The investigation by a law firm concerns whether certain officers and directors of SCANA Corporation breached their fiduciary duties owed to NYSE:SCG investors in connection with the proposed acquisition.
On January 3, 2018, Dominion Energy, Inc. (NYSE: D) and SCANA Corporation (NYSE: SCG) announced an agreement for the companies to combine in a stock-for-stock merger in which SCANA shareholders would receive 0.6690 shares of Dominion Energy common stock for each share of SCANA common stock, the equivalent of $55.35 per share, or about $7.9 billion based on Dominion Energys volume-weighted average stock price of the last 30 trading days ended Jan. 2, 2018. Including assumption of debt, the value of the transaction is approximately $14.6 billion.

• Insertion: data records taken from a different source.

Simulation summary

[GFN1-xTB (tight binding)] ordered Sn0.25Ge0.5Si0.25 in Cm, monoclinic, ε_[100] = -3%, uniaxial: atomic volume = 25 Å³/atom
[PBEsol] MoAs in P63/mmc, hexagonal, in the MoP lattice: mean nearest-neighbor separation = 2.438 Å, ⟨d⟩ from the As site to its 6 NNs = 2.441 Å
[HSE06@PBE] Sb3Se4Br in C2/m, monoclinic: theoretical minimum direct energy gap = 1.268 eV
[PBEsol] Al2GaSb3 in I-4m2, tetragonal: D_calc = 4.650 g/cm3, mean nearest-neighbor separation = 2.662 Å, length of lattice vector a = 4.353 Å, lattice constant c = 18.43 Å, ⟨d⟩ from the Sb site to its 4 NNs = 2.664 Å
[HSE06@PBE] GeSb2Te4, freestanding sheet (remark: doubtful): valence band maximum below the vacuum level = 5.3 eV
[PBEsol] AgCs2SbF6 in Fm-3m, cubic: atomic volume = 20 Å³/atom
[PBE] NbTa in Pm-3m: bulk elastic modulus = 188 GPa
[PBE] SnSi5 in P3m1, trigonal: length of lattice vector a = 4.002 Å, lattice constant c = 9.848 Å, D_calc = 3.151 g/cm3, mean nearest-neighbor separation = 2.401 Å, d_min(Sn–first shell) = 2.527 Å, maximum distance from Sn to its first-shell neighbors = 2.618 Å
[SCAN] ordered Ge0.7Si0.3 in R3m, rhombohedral: theoretical energy gap = 0.6 eV
[EAM (force field)] AlWTi in P-6m2, hexagonal (remark: without LO-TO splitting): top zone-centre optical mode = 253 cm-1
[AM05] CeOSe in F-43m (remark: doubtful): conduction-band effective mass = 3.86 m_e
[PBE] Al6As5Sb in P3m1, trigonal, under biaxial strain of +1% in the (0001) plane, other dimensions fixed: mean nearest-neighbor separation = 2.506 Å, d_min(As–first shell) = 2.489 Å, maximum distance from As to its first-shell neighbors = 2.526 Å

However, given that shares of SCANA Corporation (NYSE:SCG) traded as recently as June 2017 as high as $71.22 per share, the investigation concerns whether the offer is unfair to NYSE:SCG stockholders. More specifically, the investigation concerns whether the SCANA Board of Directors undertook an adequate sales process, adequately shopped the company before entering into the transaction, maximized shareholder value by negotiating the best price, and acted in the shareholders' best interests in connection with the proposed sale.